It's not a compelling case against homosexual marriage, it's the case for traditional families. My point is that over the past 100 years, laws have been passed to give incentives for married people to stick together in order to strengthen families. The underlying assumption is that one parent will work, and the other parent will stay at home with the kids raising them. The laws make it easier for families to live under a single income.

 

The point is that there are civil unions which grant homosexual couples many of the same protection as marriage, but not all of them. Homosexuals want "marriage" because they want all the benefits of marriage; I'm arguing that these benefits of marriage aren't really applicable to homosexual couples because they can't procreate. When these laws were passed giving bonuses to marriage, they had the intent of helping and protecting children by keeping their parents together. They weren't passed trying to make two classes of people.

 

Another thing that is irksome is the fact that pretty much everywhere in the U.S. recognizes civil unions, which is the same thing as marriage without the heterosexual part. There are still benefits civil unions don't receive that marriages do, but that's because marriage is meant for procreation and raising families, and civil unions are meant for people that are devoted to one another.

 

Homosexuals are fighting for the definition of marriage to change because they feel it's easier to change one word to get all benefits immediately instead of having to explain why they need the same incentives for marriage meant to keep children safe.

 

EDIT:

http://www.lifesitenews.com/news/im-gay-and-i-oppose-gay-marriage

In our sometimes misguided efforts to expand our freedom, selfish adults have systematically dismantled that which is most precious to children as they grow and develop. That’s why I am now speaking out against same-sex marriage.

By the way, I am gay.

 

...

 

Genderless marriage now enjoys an aura of equality and fairness, which suggests that the framers of the Fourteenth Amendment had same-sex marriages in mind as they penned their magnificent giant leap forward for humanity. While this situation is highly unlikely, those who selfishly seek additional “rights” for themselves have found their justification in the penumbra they now sense surrounding legitimate civil rights.

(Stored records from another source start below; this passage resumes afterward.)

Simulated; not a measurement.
{"formula": "Rb2CuF6", "space_group": "I4/mmm", "property": "Bader charges", "method": {"name": "r²SCAN, with Bader's analysis of the density", "program": "our DFT code", "known_error": "In our tests on over 100 crystals, our DFT code's and VASP's mean charges of an element differed by 0.01 e in the median, and by about 0.3 e at most, in perchlorates, where our DFT code's match a calculation with all the electrons."}, "notes": ["Sites are numbered by element in the order of the structure's list, and are given only where an element's atoms differ by 0.05 e or more.", "A Bader charge is not an oxidation state: in a salt it's usually smaller, and in an alloy it also counts how the atoms share the space.", "Our own script averages the atoms' charges, and gives any maximum of the density on a bond between two like atoms of a non-metal or metalloid to those atoms.", "The remaining notes are on the crystal's structure and ground state.", "r²SCAN can choose the wrong magnetic order, or give one to a crystal that really has none."], "caution": "The crystal's structure or ground state is in some doubt; see the notes after the results.", "values": {"mean_charges_e": {"Rb": 0.92, "Cu": 1.81, "F": -0.61}, "charges_of_unlike_sites_e": {"F1": -0.55, "F2": -0.64}, "mean_basin_volumes_Å3": {"Rb": 24.5, "Cu": 6.3, "F": 15.3}}, "structure": {"cell": {"a": 6.08, "c": 8.117}, "sites": [["Rb", "4d", 0, 0.5, 0.25], ["Cu", "2a", 0, 0, 0], ["F", "4e", 0, 0, 0.2161], ["F", "8h", 0.216, 0.216, 0]], "relaxed_in": "r²SCAN", "starting_structure": "a calculated one from the Materials Project"}, "ground_state": {"method": "r²SCAN", "program": "our DFT code", "energy_above_hull_meV_per_atom": 0, "magnetic_order": "antiferromagnetic", "kind_of_order_is_decided_in_this_method": false}, "notes_on_the_results": {"notes": ["The basins leave out 2% of the cell, where the density is under 0.001 electrons per bohr³.", "The remaining notes are on the crystal's structure and ground state.", "The crystal's relaxation began in space group Fm-3m with 9 atoms in the primitive cell, and didn't keep that symmetry.", "Learned potentials relaxed some other structures of this formula and put them higher, and DFT didn't calculate them, so one may still be lower.", "The magnetic order is undecided, since the lowest states are too close to rank with confidence.", "Without a U, the gap in r²SCAN of a compound with moments on an open d shell can be several times too narrow."]}, "run_times": {"this_property": ["Our DFT code, r²SCAN single point with Bader charges (18 atoms, 144 k-points, spin-polarised): 23 s on 16 vCPUs (Intel Xeon)."]}}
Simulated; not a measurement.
{"formula": "Ti3Co4Cu", "space_group": "R-3m", "property": "altermagnetism and spin splitting", "method": {"name": "r²SCAN", "program": "dft", "known_error": "Its classing of a given order agreed with a second analysis for all 137 antiferromagnets in our tests, so it is as sure as the calculated order and structure."}, "notes": ["In the calculated order, spins are opposed in 1/3 of the Co2–Co2 pairs at 2.88 Å and in 1/3 of the Co1–Co2 pairs at 2.90 Å. An element's sites are numbered as they come in the structure. The real crystal's pattern can be another.", "The remaining notes are on the crystal's structure and ground state.", "r²SCAN puts the magnetic metals Cr, Fe and Co too low in energy beside many of their compounds, so one that has been made can seem unstable, most of all where that element is among its competing phases.", "r²SCAN can give a metal moments that are too large, or that the real one lacks, and can choose the wrong order."], "caution": "The crystal's structure or ground state is in some doubt; see the notes after the results.", "structure": {"cell": {"a": 4.133, "c": 20.284}, "sites": [["Ti", "3a", 0, 0, 0], ["Ti", "6c", 0, 0, 0.243], ["Co", "6c", 0, 0, 0.121], ["Co", "6c", 0, 0, 0.3729], ["Cu", "3b", 0, 0, 0.5]], "relaxed_in": "r²SCAN", "starting_structure": "a calculated one from the Alexandria database"}, "values": {"is_altermagnet": false, "largest_spin_moment_within_a_sphere_μB": 1.19}, "ground_state": {"method": "r²SCAN", "program": "dft", "energy_above_hull_meV_per_atom": 29, "magnetic_order": "antiferromagnetic"}, "notes_on_the_results": {"notes": ["It isn't an altermagnet, since a translation takes one spin's atoms to the other's, which makes the two spins' bands the same at every k-point. None of the orders that were searched is one.", "The remaining notes are on the crystal's structure and ground state.", "In its magnetic order, a distortion strains the crystal by up to 2.6% and shifts atoms by up to 0.02 Å, which is averaged out in the structure that is given."]}}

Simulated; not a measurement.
{"formula": "SrCa3Zn2", "space_group": "P4mm", "property": "electric field gradients and quadrupole couplings", "method": {"name": "r²SCAN", "program": "dft", "known_error": "In our tests on 74 crystals, 83 quadrupole couplings of various elements lay typically 10% from the measured ones, and within 25% four times in five, though small ones can be far off."}, "caution": "Some of these results are doubtful; see the notes after them.", "values": {"sites": null}, "structure": {"cell": {"a": 3.774, "c": 13.443}, "sites": [["Sr", "1a", 0, 0, 0], ["Ca", "1a", 0, 0, 0.2724], ["Ca", "1b", 0.5, 0.5, 0.4947], ["Ca", "1b", 0.5, 0.5, 0.7551], ["Zn", "1a", 0, 0, 0.625], ["Zn", "1b", 0.5, 0.5, 0.1479]], "relaxed_in": "r²SCAN", "starting_structure": "a calculated one from the Open Quantum Materials Database"}, "ground_state": {"method": "r²SCAN", "program": "dft", "energy_above_hull_meV_per_atom": 19, "magnetic_order": "none"}, "notes_on_the_results": {"notes": ["The gradients are for atoms at rest. Vzz is the tensor's principal value of largest size, in 10²¹ V/m², and η its asymmetry. C_Q is the size of eQVzz/h, for ⁶⁷Zn, which has spin 5/2 and Q = +122 mb (Stone, IAEA, INDC(NDS)-0833, 2021). A site's number counts its element's sites in the structure's order. None is given as a value, since a gradient at Zn didn't settle.", "The gradient at Zn1 didn't settle, since its Vzz of about −0.26 changes by 0.09 on a coarser mesh of k-points.", "The gradient at Zn2 didn't settle, since its Vzz of about −0.17 changes by 0.05 on a coarser mesh of k-points.", "Vzz at other sites: Sr −1.72, Ca1 +0.83, Ca2 +0.27, Ca3 +0.57.", "At another element's site that isn't called unsure, a coarser mesh of k-points may change the gradient by up to a quarter, or by 0.04 × 10²¹ V/m² where it is small."]}, "run_times": {"this_property": ["r²SCAN single point with electric field gradients (6 atoms, 2,048 k-points): 14 s on 16 vCPUs (AMD EPYC).", "r²SCAN single point with electric field gradients (6 atoms, 972 k-points): 33 s on 4 vCPUs (AMD EPYC).", "Together these used 5.9 vCPU-minutes."]}}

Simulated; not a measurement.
{"formula": "CoPdO2", "space_group": "R-3m", "property": "the elastic constants, and the bulk, shear and Young's moduli", "method": {"name": "small strains, starting from the crystal as relaxed in vdW-DF3-opt2", "program": "VASP 6.6.1", "run_in": "vdW-DF3-opt2", "as_run": ["VASP strained the relaxed crystal, in vdW-DF3-opt2."], "by_quantity": ["bulk modulus: vdW-DF3-opt2, Hill's mean"], "in_general": "The cell is strained slightly along each independent direction, its atoms are relaxed, and the elastic constants are read from the stresses, in the ground state's own method and magnetic order. The moduli are Hill's means for a dense polycrystal at 0 K. They say how a perfect crystal gives at first, and nothing of when it yields or breaks. Our DFT code, VASP or ABINIT gives the forces and stresses, and our own scripts fit the constants to them. Outside our DFT code they also relax the atoms, and they correct VASP's stress for its cutoff."}, "notes": ["VASP strained the relaxed crystal, in vdW-DF3-opt2."], "structure": {"cell": {"a": 2.834, "c": 17.759}, "sites": [["Co", "3a", 0, 0, 0], ["Pd", "3b", 0, 0, 0.5], ["O", "6c", 0, 0, 0.3874]], "relaxed_in": "vdW-DF3-opt2", "starting_structure": "a calculated one from the Materials Project"}, "values": {"bulk_modulus_in_GPa": 218, "shear_modulus_in_GPa": 89, "Young's_modulus_in_GPa": 235}, "notes_on_the_results": {"notes": ["Elastic constants in GPa (atoms relaxed under strains of about 2%, x along a and y in the plane of a and b): C₁₁ = 325, C₁₂ = 128, C₁₃ = 141, C₃₃ = 549, C₄₄ = 58.8, C₁₄ = −5.3.", "A polycrystal, by Hill's mean: bulk modulus 218 GPa, shear modulus 88.8 GPa, Young's modulus 235 GPa, Poisson's ratio 0.32."]}, "run_times": {"this_calculation": ["The learned potential PET-OMat, finite-difference Hessian to precondition DFT's relaxation, 4 runs (4 atoms): 10 to 11 s each on 4 vCPUs (AMD EPYC), summing to 42 s.", "VASP, vdW-DF3-opt2 relaxation in a fixed cell for the elastic constants, 4 runs (4 atoms, 26×26×26 k-mesh): from 76 min (2 steps) to 2.4 h (3 steps) on 16 vCPUs, summing to 7.1 h.", "Together these used 113 vCPU-hours."]}}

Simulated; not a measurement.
{"formula": "MgCoGe", "space_group": "P4/nmm", "property": "magnetic ground state among collinear orders", "method": {"name": "r²SCAN", "program": "dft", "known_error": "On metals of V to Ni other than oxides and halides in our tests, it told rightly whether a magnet has a net moment or is an antiferromagnet in 82 of 96, made strong magnets' net moments 14% too large on average, and gave moments to 13 of 22 that have no magnetic order."}, "notes": ["The moments are spins alone, and a site's is that within a sphere whose radius is about 0.4 of its atom's shortest bond."], "caution": "Some of these results are doubtful; see the notes after them.", "values": {"magnetic_order": "antiferromagnetic", "kind_of_order_is_decided_in_this_method": false, "net_moment_μB_per_formula_unit": 0.0, "site_moments_μB": {"Co": [0.36, -0.36]}, "list_of_orders": [{"order": "the ground state's order (spins opposed in all of the Co–Co pairs at 2.73 Å)", "energy_meV_per_magnetic_atom": -0.5}, {"order": "no moments", "energy_meV_per_magnetic_atom": 0}]}, "structure": {"origin_choice": 2, "cell": {"a": 3.857, "c": 6.113}, "sites": [["Mg", "2c", 0.25, 0.25, 0.3185], ["Co", "2a", 0.75, 0.25, 0], ["Ge", "2c", 0.25, 0.25, 0.7758]], "relaxed_in": "r²SCAN", "starting_structure": "a calculated one from the Materials Project"}, "ground_state": {"method": "r²SCAN", "program": "dft", "energy_above_hull_meV_per_atom": 0}, "notes_on_the_results": {"notes": ["By their coarse meshes of k-points, the list's energies can be several meV off.", "An estimate puts this formula's other structure higher. It rests on a stored DFT result in the DFT code's r²SCAN+rVV10, shifted by a fit to the scale of the DFT code's r²SCAN. Only the shift depends on a structure that a learned potential relaxed.", "The magnetic order is undecided, since the lowest states are too close to rank with confidence. The values are for one of them. Spins are opposed in all of the Co–Co pairs at 2.73 Å and in none at 3.86 Å. The spins form alternating (100) layers, 1.9 Å apart. DFT often gives a metal weak moments that the real one lacks, so this one's may not be real.", "This is the lowest state found from nine collinear starts. The list's distances and energies, per Co, are from rougher runs with fewer k-points, on the structure relaxed from parallel spins. With the full k-points, and relaxed only where that promised a gain, this state lies 0.6 meV per Co below the state without moments."]}}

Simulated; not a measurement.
{"formula": "Cr3IrB3", "space_group": "Cmcm", "property": "magnetic ground state among collinear orders", "method": {"name": "r²SCAN", "program": "dft", "known_error": "On metals of V to Ni other than oxides and halides in our tests, it told rightly whether a magnet has a net moment or is an antiferromagnet in 82 of 96, made strong magnets' net moments 14% too large on average, and gave moments to 13 of 22 that have no magnetic order. Its competing phases and elements may have used any of our builds. Put on one zero, their energies agreed within 0.13 meV per atom in nine of ten, but about one magnetic run in fifty ended in another state."}, "notes": ["The moments are spins alone, and a site's is that within a sphere whose radius is about 0.4 of its atom's shortest bond.", "A label such as Cr1 counts that element's sites, in the structure's order.", "The values with spin–orbit coupling rest on a further run, with no atom moved and the spins started along c. All the others leave it out.", "r²SCAN puts the magnetic metals Cr, Fe and Co too low in energy beside many of their compounds, so one that has been made can seem unstable, most of all where that element is among its competing phases.", "Plain r²SCAN's moments in the antiferromagnetic metals that we tested were about right where the measured ones are large, but 1 to 2 μB too high where those are about 2 μB or less. Plain r²SCAN also gives moments, small or large, to many metals that have no magnetic order."], "caution": "Some of these results are doubtful; see the notes after them.", "values": {"magnetic_order": "antiferromagnetic", "kind_of_order_is_decided_in_this_method": true, "net_moment_μB_per_formula_unit": 0.0, "site_moments_μB": {"Cr1": [0.98, -0.98], "Cr2": [2.08, -2.08], "B1": [0.04, -0.04]}, "with_spin_orbit": {"sizes_of_spin_moments_μB": {"Cr": {"from": 0.97, "to": 2.08}}}, "without_it_on_the_same_k_points": {"sizes_of_spin_moments_μB": {"Cr": {"from": 0.98, "to": 2.09}}}, "list_of_orders": [{"order": "the ground state's order (spins opposed in all of the Cr1–Cr2 pairs at 2.72 Å, all at 2.79 Å, none of the Cr2–Cr2 pairs at 2.95 Å, all at 3.14 Å and all at 4.43 Å)", "energy_meV_per_magnetic_atom": -40}, {"order": "spins opposed in all of the Cr2–Cr2 pairs at 2.95 Å, half at 3.14 Å and all at 4.43 Å (2.1 μB on only 2/3 of the Cr)", "energy_meV_per_magnetic_atom": -26}, {"order": "spins opposed in half of the Cr1–Cr2 pairs at 2.72 Å, all at 2.79 Å, 2/3 of the Cr2–Cr2 pairs at 2.95 Å, half at 3.14 Å and all at 4.43 Å", "energy_meV_per_magnetic_atom": -20}, {"order": "spins opposed in all of the Cr1–Cr2 pairs at 2.72 Å, all at 2.79 Å, none of the Cr2–Cr2 pairs at 2.95 Å, none at 3.14 Å and none at 4.43 Å", "energy_meV_per_magnetic_atom": 0}]}, "structure": {"cell": {"a": 2.892, "b": 8.418, "c": 11.337}, "sites": [["Cr", "4c", 0, -0.0006, 0.25], ["Cr", "8f", 0, 0.2823, 0.1183], ["Ir", "4a", 0, 0, 0], ["B", "4c", 0, 0.7056, 0.25], ["B", "8f", 0, 0.4136, 0.625]], "relaxed_in": "r²SCAN", "starting_structure": "a guess, made by putting other elements into a known structure and scaling its cell"}, "ground_state": {"method": "r²SCAN", "program": "dft", "energy_above_hull_meV_per_atom": 99}, "notes_on_the_results": {"notes": ["By their coarse meshes of k-points, the list's energies can be several meV off.", "Spins are opposed in all of the Cr1–Cr2 pairs at 2.77 Å and in all at 2.81 Å. The spins form alternating (001) layers, 1.5 to 2.7 Å apart.", "This is the lowest state found from 29 collinear starts. The list's distances and energies, per Cr, are from rougher runs with fewer k-points, on the structure relaxed from parallel spins. With the two compared states relaxed and with the full k-points, this state lies 56 meV per Cr below the state that parallel spins led to. Some spins of a parallel start turned over by themselves, so there is no relaxed parallel state to compare with. The list leaves out further states, from −3.0 up."]}}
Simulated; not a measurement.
{"formula": "In2Ga7Sn", "space_group": "Cmmm", "property": "Mössbauer parameters", "of": {"nucleus": "119Sn"}, "method": {"name": "r²SCAN", "program": "dft", "known_error": "In our tests its isomer shifts missed 27 measured ones by 0.12 mm/s on average, and its splittings were typically a quarter off, and too large for tin(II)."}, "notes": ["The parameters are for atoms at rest. Velocities are for the γ ray of 23.87 keV. The splitting has the sign of eQVzz, for the excited level's tabulated quadrupole moment Q of −132 mb (Stone, IAEA, INDC(NDS)-0833, 2021).", "The isomer shift is against CaSnO₃ or SnO₂, from the density at the nucleus by a straight line that is fitted to the measured shifts of 27 sites. How well it ranks similar crystals hasn't been tested.", "Spin–orbit coupling is left out, which can move the gradients at and beside In and Sn. In our tests it moved some heavy elements' by next to nothing, and Bi's in Bi₂Se₃ by over half.", "The remaining notes are on the crystal's structure and ground state.", "r²SCAN puts grey tin, the reference for Sn, about 0.1 eV per atom too far below white tin, the metal (against the real difference in Mehl et al., arXiv:2010.07168). So a metal's formation energy can be about 0.1 eV too high for each Sn atom, as our fit to measured intermetallics also finds, with a wide scatter. That changes its energy above the hull only where elemental Sn is a competing phase."], "caution": "The crystal's structure or ground state is in some doubt; see the notes after the results.", "values": {"sites": {"Sn": {"isomer_shift_mm_per_s": 2.55, "quadrupole_splitting_mm_per_s": -0.6, "Vzz_1e21_V_per_m2": 7.03, "asymmetry": 0.39, "Vzz_axis": "along c (towards a neighbouring Sn)"}}}, "structure": {"cell": {"a": 8.089, "b": 16.561, "c": 3.283}, "sites": [["In", "4i", 0, 0.2762, 0], ["Ga", "2a", 0, 0, 0], ["Ga", "4j", 0, 0.134, 0.5], ["Ga", "8p", 0.2344, 0.3998, 0], ["Sn", "2c", 0.5, 0, 0.5]], "relaxed_in": "r²SCAN", "starting_structure": "a calculated one from the Alexandria database"}, "ground_state": {"method": "r²SCAN", "program": "dft", "energy_above_hull_meV_per_atom": 129, "magnetic_order": "none"}, "notes_on_the_results": {"notes": ["By Löwdin's projections, Sn's valence shell holds 1.43 s and 2.28 p electrons, of which the p orbital along the axis of Vzz holds 0.71 electrons, and the two across it 0.79 each on average. These counts move charge from anions to cations, so they compare only between sites with like neighbours, and to about 0.03 electron. In our tests an imbalance of under 0.2 electron followed the gradient poorly. In a few test crystals an s electron was worth about +3.6 mm/s of shift, and a p electron −0.4.", "The remaining notes are on the crystal's structure and ground state.", "The crystal's relaxation moved far from the starting structure."]}, "run_times": {"this_property": ["r²SCAN single point with electric field gradients, 2 runs (10 atoms): 20 s (864 k-points) and 32 s (1,800 k-points) on 16 vCPUs (Intel Xeon).", "r²SCAN single point (10 atoms, 384 k-points): 53 s on 4 vCPUs (Intel Xeon).", "Together these used 17 vCPU-minutes."]}}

Same-sex marriage will not expand rights and freedoms in our nation. It will not redefine marriage. It will undefine it.

This isn’t the first time our society has undefined marriage. No-fault divorce, instituted all across our country, sounded like a good idea at the time. Its unintended consequence was that it changed forever the definition of marriage from a permanent relationship between spouses to a temporary one. Sadly, children became collateral damage in the selfish pursuits of adults.

Same-sex marriage will do the same, depriving children of their right to either a mom or a dad. This is not a small deal. Children are being reduced to chattel-like sources of fulfillment. On one side, their family tree consists not of ancestors, but of a small army of anonymous surrogates, donors, and attorneys who pinch-hit for the absent gender in genderless marriages. Gays and lesbians demand that they have a “right” to have children to complete their sense of personal fulfillment, and in so doing, are trumping the right that children have to both a mother and a father—a right that same-sex marriage tramples over.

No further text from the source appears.